UN Human Rights Council to Vote on Sri Lanka Resolution

The United Nations Human Rights Council will vote this week on a U.S.-sponsored resolution about Sri Lanka. The resolution calls on Sri Lanka to investigate potential human rights abuses during its military campaign against the Liberation Tigers of Tamil Eelam. The U.S. argues that an investigation is crucial for reconciliation, but the government of Sri Lanka maintains that no human rights abuses occurred.

Kenya’s President-Elect Seeks to Have Criminal Charges Dropped

After narrowly winning a still disputed election, Kenya’s President-Elect, Uhuru Kenyatta, has asked the International Criminal Court to drop charges against him for the role he played in the 2007 post-election violence. The prosecution is concerned about danger to witnesses who will not recant their testimonies against Kenyatta.

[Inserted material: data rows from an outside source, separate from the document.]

Computed values

- gaseous AuMe2(PMe3), name: dimethyl(trimethylphosphine)gold: ωB97X-D3(BJ) energy of zero-point vibrations 5.068 eV
- α-tin monoxide, (H_i–Y_Sn) defect complex, C_4v-symmetric defect with net charge 0: HSE06 at r2SCAN's lattice hydrogen–yttrium bond distance in the defect center 2.062 Å
- SiOC(CH3)(CHC(CH3)(O)) adsorbed on Ni(111): rev-vdW-DF2 (remark: this method missed its lab check) formation energy relative to CH4(g), H2O(g), SiH4(g) and H2(g) 3.04 eV
- F at the Σ5 (310)[001] symmetric tilt grain boundary in fcc Cu, substituting on the most compressed Cu site, one solute atom per 0.81 nm²: r2SCAN meta-GGA (remark: this method missed its lab check) segregation energy ΔE_seg from a bulk Cu substitutional site (negative if bound) -0.66 eV
- δ-molybdenum mononitride [#186]: r2SCAN+rVV10//rev-vdW-DF2 (remark: not checked against measurements) harmonic formation free energy at 200 °C relative to solid Mo and gaseous N2 at 1 bar -0.373 eV/atom, harmonic formation free energy at 300 °C relative to solid Mo and gaseous N2 at 1 bar -0.328 eV/atom, harmonic formation free energy at 400 °C relative to solid Mo and gaseous N2 at 1 bar -0.284 eV/atom
- rhodium [#225], lithium impurity atoms dissolved: PBEsol on r2SCAN geometries (remark: the same calculation in r2SCAN missed its lab check on differences between solutes) equilibrium vacancy-mechanism diffusion activation energy Q, measured from its lowest-energy site 3.94 eV
- polar orthorhombic (Pca21) ZrO2 with Mo on 6.25% of the cation sites and compensating vacancies on 3.12% of the cation sites, stress-free, one quasi-random Zr29Mo2O64 cell, single domain, axis 1 the long one and 3 along the polarization as counted from fluorite: r2SCAN+rVV10 (remark: not checked against measurements) C44 76 GPa, C55 75 GPa, C66 110 GPa
- CHCCHCO adsorbed on Ru(10-11): rev-vdW-DF2 (remark: this method missed its lab check on binding energies) adsorption Gibbs free energy ΔG_ads(T, p) at T = 200 °C and p = 10 Pa, harmonic approximation -3.67 eV, adsorption Gibbs free energy ΔG_ads(T, p) at T = 300 °C and p = 10 Pa, harmonic approximation -3.34 eV, adsorption Gibbs free energy ΔG_ads(T, p) at T = 400 °C and p = 10 Pa, harmonic approximation -3.02 eV
- bare monoclinic HfO2(-111), surface Hf atom (bonded to 6 O, and to F of the adsorbate; 0.9 Å below the adsorbate-free surface's top heavy atom; one of 2 alike) beside reacted hexafluorobutadiene (split into C4F5 (on Hf and O) and F (on Hf)), coverage 0.76 per nm²: PBEsol ΔSCF on r2SCAN+rVV10 geometries (remark: its lab check passed, but had no case like this; its calibration, in a metal, may not carry over; other products may be lower; less sure for a transition metal in a compound) BE(Hf 4f7/2) relative to E_vac of the surface prior to adsorption (single-line experimental calibration) 21.39 eV
- CH3I adsorbed on Si-terminated MnP-type RhSi(011) (axes b < a < c): rev-vdW-DF2 (remark: this method missed its lab check on binding energies) adsorption Gibbs free energy ΔG_ads(T, p) at T = 200 °C and p = 10 Pa, harmonic approximation 0.42 eV, adsorption Gibbs free energy ΔG_ads(T, p) at T = 300 °C and p = 10 Pa, harmonic approximation 0.63 eV, adsorption Gibbs free energy ΔG_ads(T, p) at T = 400 °C and p = 10 Pa, harmonic approximation 0.85 eV
- P21/c monoclinic phase of Hf0.5Zr0.5O2 with Sn dopants occupying 18.8% of cation sites, relaxed lattice parameters and positions (zero stress), one Hf13Zr13Sn6O64 SQS, no configurational averaging: r2SCAN+rVV10 β angle 98.4 deg, cell volume normalised by the number of cation sites 34.84 Å3
- free-standing Hf0.5Zr0.5O2 slab (parent phase: monoclinic P21/c, orientation: (100), cation layers: 2), plane-by-plane Hf/Zr ordering, uncovered surfaces: one-shot HSE06 on r2SCAN+rVV10 orbitals and geometries (remark: not checked against measurements) specific surface energy (mean of both faces) 1.6 J m⁻², E_rel (reference: bulk monoclinic P21/c) 1352.2 meV per cation
- HfCp(NMe2)3 adsorbed on β-Si3N4(0001) with 6.0 F and 6.0 NH per nm², molecular adsorbate, areal density 0.67 nm⁻²: r2SCAN+rVV10 total Bader charge summed over the adsorbate atoms, net of nuclear charge 0.04 e, adsorption-induced vacuum level shift -0.05 eV
- an isolated pair of neutral Cl and Cu atoms, lowest electronic state found, relative to the separate atoms: scalar-relativistic MP2 (remark: not checked against measurements) interatomic potential energy U(r) at r = 1.8 Å -3.460 eV
- fluorinated α-Al2O3(0001) with 10.2×10¹⁴ F/cm², reaction Al(C2H5)* + F* + C2H6(g) → Al(C2H5)2* + HF(g) at a top Al atom (originally bonded to 3 F and 3 O), with surface reconstruction, 1.37 nm² surface cell: HSE06-D3(BJ)//r2SCAN+rVV10 (remark: not checked against measurements; a state may be metastable; the starting site has a lower form; the surface has many rebuilt forms, and lower ones may exist) energy change on ligand uptake 2.87 eV
- amorphous In-Ga-Zn oxide (In:Ga:Zn = 4:1:1), Ga atom (bonded to 5 O; 3.87 Å from the defect) at an O vacancy (charge +2; the missing O was bonded to 3 In and 1 Zn; nearest metals In at 2.3 Å, In at 2.4 Å, In at 2.4 Å, Zn at 2.7 Å and Ga at 3.6 Å): r2SCAN meta-GGA (remark: such values missed their lab check; a learned potential made the glass; includes a lasting rearrangement of the glass) ⁷¹Ga QCC (C_Q) -11.8 MHz, asymmetry ηQ of the quadrupole coupling tensor 0.58
- ScAl2 [#227], Va_Sc: RPBE + dilute-defect thermodynamics with r2SCAN vibrations (remark: the same calculation in r2SCAN missed its lab check on diffusion in compounds) log10 ceq (per lattice site) at 400 °C, stoichiometric composition -13.2, lg cd at thermal equilibrium, 400 °C, +0.2 at.% Al off stoichiometry, cd per lattice site -8.9, lg cd at thermal equilibrium, 400 °C, +0.2 at.% Sc off stoichiometry, cd per lattice site -17.6
- solid B3N3H3Br3 (SMILES BrB1NB(Br)NB(Br)N1), molecular crystal, space group Pnma, 4 formula units per primitive cell: rev-vdW-DF2 mean bond length ⟨d(B–Br)⟩ 1.954 Å, mean bond length ⟨d(B–N)⟩ 1.425 Å, shortest Br···H contact between neighbouring molecules 2.55 Å, shortest Br···B contact between neighbouring molecules 3.45 Å, minimum intermolecular B–B distance 3.70 Å
- the reaction (Cp)* → cyclo[CCHCHCHCH]* + H* on Al/Sc-terminated Al3Sc(111): r2SCAN+rVV10//rev-vdW-DF2 (remark: not checked against measurements) ΔrE for separately adsorbed species 0.05 eV
- Ag4Lu [#87], r2SCAN-relaxed structure: LAK resistivity–mean free path product for transport along a, constant-λ approximation 16.4 ×10⁻¹⁶ Ω m², c-axis ρ₀λ figure of merit in the constant-mean-free-path approximation 14.5 ×10⁻¹⁶ Ω m², ratio λ/⟨σ⟩ of mean free path to direction-averaged conductivity (constant λ) 15.7 ×10⁻¹⁶ Ω m²
- amorphous-phase InGaZnO4, O atom (bonded to 3 In; 3.17 Å from the defect) at an O vacancy (charge +2; the missing O was bonded to 3 In and 1 Zn; nearest metals In at 2.1 Å, Zn at 2.2 Å, In at 2.4 Å, In at 2.9 Å and Ga at 3.0 Å): r2SCAN meta-GGA (remark: such values missed their lab check; a learned potential made the glass) ¹⁷O C_Q 5.75 MHz, asymmetry ηQ of the quadrupole coupling tensor 0.10
- the reaction SiClN(CH3)2* → N(CH3)2* + SiCl* on Si-terminated ZrSi2(021) (axes c < a < b): RPBE//rev-vdW-DF2 transition-state energy relative to the adsorbed reactant 0.40 eV
- Hg2Ca3 [#127], r2SCAN-relaxed structure: r2SCAN + SOC + Boltzmann transport with a constant mean free path (remark: not checked against measurements) transverse ordinary magnetoresistance Δρ/ρ0 (three-axis mean, B × mean free path = 100 T·nm) 4.8 %, transverse ordinary magnetoresistance Δρ/ρ0 (three-axis mean, B × mean free path = 1000 T·nm) 99 %, longitudinal orbital magnetoresistance Δρ/ρ at Bℓ = 100 T nm, averaged over three axes 0.60 %, longitudinal orbital magnetoresistance Δρ/ρ at Bℓ = 1000 T nm, averaged over three axes 9.1 %
- rutile tin dioxide [#136], Co_i: DD-RSH-CAM (remark: this charge state isn't settled) distance between Co and its nearest neighbor O in the +3 charge state 1.82 Å, distance between Co and its nearest neighbor O in the +2 charge state 1.91 Å
- SiFCH3* dissociation into CH3* and SiF* on the Co/Si-terminated CoSi(100) surface: rev-vdW-DF2 (remark: this method missed its lab check) transition-state energy relative to the adsorbed reactant 0.87 eV
- polar Pca2₁ Hf0.5Zr0.5O2 containing Sm on 6.25% of cation sites together with compensating O-site vacancies on 1.56% of O sites, relaxed lattice parameters and positions (zero stress), one Hf15Zr15Sm2O63 SQS, no configurational averaging: DFT-LDA (remark: not checked against measurements; 4f levels left out) calculated E_gap (counting any defect levels) 3.3 eV
- amorphous carbon hydrogenated to 36 at.% H (model composition C96H54), one He atom, bottleneck of one supercell, 21-atom C ring, centered 1.48 Å from the nearest atom of the pristine host, shortest guest–host distance 1.77 Å for He···H: transition-state theory on r2SCAN+rVV10 (remark: not checked against measurements; the glass is a bond-switching model; uncertain by an order of magnitude or more; a real film may be far more permeable) log₁₀ gas permeability in mol·m/(m²·s·Pa), that cell, dilute limit, 25 °C -21.6, log₁₀ gas permeability in mol·m/(m²·s·Pa), that cell, dilute limit, 200 °C -18.4, log₁₀ gas permeability in mol·m/(m²·s·Pa), that cell, dilute limit, 400 °C -16.8
- N_O defect in a-In-Ga-Zn-O with a cation ratio of In:Ga:Zn = 1:1:4, O site originally coordinated by two Zn at 1.90 and 1.91 Å and one In at 2.07 Å: DD-PBE0 (remark: a learned potential made the glass; not checked against measurements, and a related check on crystals missed; a single hole may be bound too weakly; one site in one model; may include the glass's own relaxation; includes a lasting rearrangement of the glass) donor ionization energy (+1/0) 1.65 eV, transition level ε(+1/0) measured from the VBM 1.67 eV
- Al/Ni-terminated NiAl(110) with one Ni atom 2.1 Å below the surface replaced by Mg: rev-vdW-DF2 (remark: this method missed its lab check on pure metals) E_sub (Mg from Mg(s), Ni to FM Ni(s)) 1.77 eV, segregation energy E_seg with respect to the same type of site at a depth of 4.2 Å (negative if this site is favoured) -0.33 eV
- gas-phase dissociation HfF(NMe2)3⁺ → HfF(NMe2)2⁺ + NMe2: ωB97M-V//ωB97X-D3(BJ) (remark: not checked against measurements) D(0 K) 2.74 eV
- amorphous HfO2/amorphous SiO2 stack sandwiched between TiN(001) electrodes with 1.7 additional oxygen atoms/nm², O atom (bonded to 3 Hf at 2.05 to 2.25 Å; 2.9 Å from the defect's centre; 4.3 Å into the amorphous HfO2 from the electrode's outer plane) at interstitial O (2.0 Å into the amorphous HfO2 from the electrode's outer plane) in a stack: PBEsol ΔSCF on r2SCAN geometries (remark: atoms' shifts narrowly missed their lab check; one small model of the interface; includes a wider rearrangement of the stack; atoms move off their sites; the oxide's binding energies are probably too high) O 1s XPS peak position in binding energy (EF = 0, calibrated to one measured peak) 531.07 eV
- zircon-type ZrSiO4, Va_Si, lowest-energy configuration for each charge state: DD-r2SCAN (remark: the same atoms are lower as another defect; a doubtful state; the supercell may bias an open shell's anisotropy; not checked against measurements) formation energy sensitivity to equibiaxial tensile strain in the (001) plane for the defect with charge 0, ∂E_form/∂ε -116 meV/%, strain sensitivity of the defect formation energy under [100] uniaxial tensile stress, signed minimum over orientations (q = 0) -65 meV/%, dE_f/dε for uniaxial stress ∥ [100] (ε > 0 in tension, q = 0, max. over orientations) -45 meV/%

Trial Begins over Guatemalan Genocide

The trial of prior Guatemala military ruler, Rios Montt, is the first time that a national tribunal has put a former head of state on trial for genocide. During his short rule in Guatemala, over 1,700 indigenous Mayans were killed and 29,000 indigenous Guatemalans were forcibly displaced.

Cyprus Seeks to Impose Capital Controls as Risk of Euro-Exit Rises

On Thursday, the Cypriot government sought powers to impose capital controls to prevent funds from leaving the country. This attempt comes on the heels of the European Central Bank’s warning earlier in the day that it would cut off liquidity to Cypriot banks. Cyprus has until Monday to raise 5.8-billion euros in order to receive a 10-billion euro bailout fund from the EU and IMF.  If Cyprus fails to receive this funding, it could face a total collapse of financial markets and a Eurozone withdraw.

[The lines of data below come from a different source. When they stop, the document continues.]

Simulation summary

According to MACE-MPA-0 (machine-learned potential), Ru9Nb2Ta [P-3m1] has an elastic constant C44 of 93.54 GPa.
According to MACE-MPA-0 (machine-learned potential), Cs2GeCS [P-6m2] (remark: without LO-TO splitting) has a highest zone-center phonon frequency of 357 cm-1.
According to r2SCAN meta-GGA, the (110) face of AlCoRuNb [P4mm] (8.7 Å thick film) (remark: doubtful) has a density of states within about 0.2 eV of the Fermi level of 0.457 states/eV per atom.
At the r2SCAN meta-GGA level, Sn2AuSb2 [C2/c] shows a density of states within about 0.2 eV of the Fermi level of 0.384 states/eV per atom.
At the SevenNet-0 (machine-learned potential) level, a neutral chromium vacancy in chromium diselenide [P63/mmc] (in-plane strain: +1% biaxial, plane: (0001), cell size: 24 atoms, μ_Se at the Se-rich limit) (remark: doubtful: it includes the strain energy of another functional's geometry) shows a formation energy of 1.26 eV.
According to DFT (PBEsol), the (100) face of Ni2Fe3 [C2/m] (11.3 Å thick film) (remark: doubtful) has a spin polarisation near the Fermi level of -42.29 %.
At the DFT (PBE) level, the (100) face of CdBaSbF [P4/nmm] (7.0 Å thick film) shows an ionization energy of 3.24 eV.
At the PET-OMAD-S (machine-learned potential) level, indium replacing cadmium in CdZn3Se4 [P-43m] (1-in-4 replacement) shows a substitution energy of 0.46 eV.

We ran r2SCAN+rVV10 on the reaction O-H* + O-SiH2(NEt2)* → (O)2SiH2* + HNEt2 (later ligand exchange; following O-H* + SiH2(NEt2)2 → O-SiH2(NEt2)* + HNEt2; the grafted Si is bonded to one O of the surface) on hydroxylated alpha-Al2O3 (0001) surface with 15.3 bridging OH groups per square nanometre (1.37 nm² cell) (remark: not checked against measurements) and found that its reaction energy to separated products at the most favourable site found is 0.53 eV and its energy change of reaction up to the adsorbed products is 0.49 eV.
We ran DFT (r2SCAN) on W in Im-3m (under a constant hydrostatic pressure of 4 GPa) and found that its lattice parameter along the a axis is 3.154 Å. As measured, W (bcc, Im-3m) at ambient pressure has a = 3.16 Å (pyrolytic deposit).
When P substituting for Sc in an off-center position in Al3Sc in Pm-3m is calculated with RPBE + defect scattering theory (remark: not checked against measurements), the residual resistivity increase per at.% of defects, dilute limit is 16.2 μΩ cm per at.%.
We ran DFT-LDA on Zn-doped polar orthorhombic Hf0.5Zr0.5O2 (Pca2₁) with Zn on 3.12% of cation sites and charge-compensating vacancies on 1.56% of O sites ((111) film at -2% biaxial strain, one quasi-random Zr16Hf15ZnO63 cell) (remark: not checked against measurements) and found that its unit-cell edge length a is 5.149 Å, its unit-cell edge b is 4.968 Å and its c-axis lattice constant is 4.994 Å.
When gaseous SiCl3(NEt2) (name: trichloro(diethylamino)silane) is calculated with B2GP-PLYP-D3(BJ)//ωB97X-D3(BJ) (remark: not checked against measurements), the vertical ionisation energy (VIE) is 8.89 eV, the adiabatic IP is 8.36 eV, the EA (adiabatic) is 0.14 eV and the E(neutral) − E(anion) at the anion's equilibrium geometry is 2.29 eV.
We ran r2SCAN+rVV10 on the reaction O-H* + O-InMe2* → (O)2InMe* + CH4 (later ligand exchange; following O-H* + InMe3 → O-InMe2* + CH4; the grafted In is bonded to one O of the surface) on a-SiO2 surface, OH coverage 4.1 nm⁻² (1.45 nm² cell) (remark: not checked against measurements; one patch of a glass that a learned potential made) and found that its reaction energy to the separated products is -0.17 eV and its energy change of reaction up to the adsorbed products is -0.05 eV.
We ran DFT (r2SCAN) on an O atom (bonded to 2 In and 1 Zn; 2.71 Å from the defect) at an O vacancy holding one H (charge +1; as H on metal; the missing O was bonded to 1 Ga and 3 Zn; nearest metals Ga at 1.8 Å, Zn at 2.1 Å, Zn at 2.3 Å, Zn at 2.8 Å and Zn at 2.9 Å) in amorphous phase of InGaZnO4 (270 K/ps quench) (remark: not checked against measurements; a learned potential made the glass; without the cell's charged background, about 0.2 eV higher per unit of positive charge; with the core hole its sign may differ) and found that its initial-state contribution to the O 1s binding energy shift from the average over O atoms in the defect-free film is -0.36 eV and its change in the atom's initial-state O 1s binding energy on introducing the defect is 0.04 eV.
When the electron-attachment-induced cleavage of vapor-phase AsOBr3 into neutral AsOBr2 and the atomic bromine anion is calculated with ωB97M-V//ωB97X-D3(BJ) (remark: not checked against measurements), the thermodynamic threshold energy at 0 K is -1.14 eV.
{"compound": "hexagonal ThRu₃Si₂ (thorium ruthenium silicide)", "space_group": "P6/mmm, hexagonal", "method": "LAK", "density of states within about 0.2 eV of the Fermi level [states/eV per atom]": 0.526}
{"compound": "monoclinic PtPdGeSi", "space_group": "P2₁/m, monoclinic", "system": "+0.5% (001) biaxial strain", "method": "PBE", "density of states within about 0.2 eV of the Fermi level [states/eV per atom]": 0.281, "energy relative to the unstrained cell [meV/atom]": 0.408, "mean in-plane stress, positive in tension [GPa]": 0.934}
{"compound": "face-centered cubic Pd", "system": "5 GPa", "method": "LDA (VWN)", "density of states within about 0.2 eV of the Fermi level [states/eV per atom]": 2.067, "mean Fermi velocity [10⁵ m/s]": 3.104, "Drude plasma energy (mean over directions) [eV]": 7.683, "resistivity times mean free path, ρλ (mean over directions) [10⁻¹⁶ Ω m²]": 3.941, "lab value": "Pd (Fm-3m) at ambient pressure: plasma energy 6.5 eV (crystalline, Drude fit)"}
{"compound": "MnFe3", "space_group": "C2/m", "method": "LDA", "density of states within about 0.2 eV of the Fermi level [states/eV per atom]": 1.623, "mean Fermi velocity [10⁵ m/s]": 2.944, "largest spin moment on one atom [μB]": 0.000}
{"compound": "orthorhombic Re₃Mn₃In₂C₂ (rhenium manganese indium carbide)", "space_group": "Pmmm, orthorhombic", "method": "r²SCAN", "remark": "not the ground state", "density of states within about 0.2 eV of the Fermi level [states/eV per atom]": 0.458, "spin polarisation near the Fermi level [%]": -42.70, "largest spin moment on one atom [μB]": 3.095}
{"compound": "monoclinic Pd₄GeSi", "space_group": "C2/m, monoclinic", "system": "(001) biaxial strain, ε_∥ = -3.6%, ε_⊥ = 0", "method": "PBEsol", "density of states within about 0.2 eV of the Fermi level [states/eV per atom]": 0.313, "energy relative to the unstrained cell [meV/atom]": 53.14, "mean in-plane stress, positive in tension [GPa]": -16.49}
{"compound": "monoclinic CSi₉", "space_group": "Cm, monoclinic", "system": "-3.6% [001] uniaxial strain", "method": "PW91", "density of states within about 0.2 eV of the Fermi level [states/eV per atom]": 0.041}
{"compound": "tetragonal Si₅C₃Ge₂", "space_group": "I-4m2, tetragonal", "system": "+2.4% [001] uniaxial strain", "method": "PBE", "density of states within about 0.2 eV of the Fermi level [states/eV per atom]": 0.230, "uniaxial stress, positive in tension [GPa]": 3.617}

Simulation summary

Task: estimate the PBE result for a neutral vacancy on the zirconium sublattice (V_Zr) in cubic barium zirconate (space group Pm-3m) (supercell size: 40 atoms).
Answer: avg. 1NN radial relaxation around the defect (+ outward, − inward) 0.099 Å and max. displacement of host atoms 0.141 Å

Task: estimate the r2SCAN result for the HfTa2Nb2C5 (010) surface (space group Imm2) (t_film = 4.5 Å).
Answer: specific surface energy 1.82 J/m2

Q: What does PET-OMat-S (machine-learned potential) give for HgPbS2 (space group P4/mmm)?
A: The V/N is 24.5 Å3/atom.

Q: What does PBEsol+D3(BJ) give for a sheet of In2Ga2Se3Te (space group Pm) (1 layer)?
A: The formation energy per atom is -0.31 eV/atom.

Task: estimate the PBEsol result for Hf3Zr3SiC2N3 (space group Cm).
Answer: V/N 13.1 Å3/atom

Q: What does r2SCAN give for the Pd2SiGe (010) surface (space group Pmc21) (t_film = 12.3 Å)?
A: The DOS within ~0.2 eV of EF is 0.412 states/eV per atom.

Task: estimate the PET-OMat-S (machine-learned potential) result for the (110) surface of zinc-blende BP (space group F-43m) (6.4 Å film).
Answer: specific surface energy 1.92 J/m2

Q: What does HSE06@PBE give for Al2AsPO8 (space group I-4)?
A: The calculated largest gap near EF is 6.674 eV and the calculated E_LUMO − E_HOMO is 6.674 eV.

IMF Chief Urges Reforms to the Global Financial Sector

Addressing the Frankfurt Finance Summit in Germany, IMF Chief Christine Lagarde called for continued “balance sheet repair” of banks alongside regulatory reforms. On regulatory reforms, Lagarde stressed the need to continue implementation of Basel III, revise the calculation of asset risks in bank balance sheets and implement clearinghouses to manage OTC derivatives. Lagarde also stressed the need to develop a “single supervisory and regulatory framework” in the European banking sector.

Federal Reserve Pledges to Maintain Ultra-Low Interest Rates

Despite the recent drop in the U.S. unemployment rate, Federal Reserve Chairman Ben Bernanke pledged to continue buying $85 billion a month through Treasury bond purchases to keep interest rates low. Although recent employment reports show that the U.S. economy created nearly 200,000 new jobs over the past five months, Bernanke is not convinced that the growth is permanent. Bernanke further denies that there is any evidence that its asset purchasing policy could produce bubbles in asset or stock markets.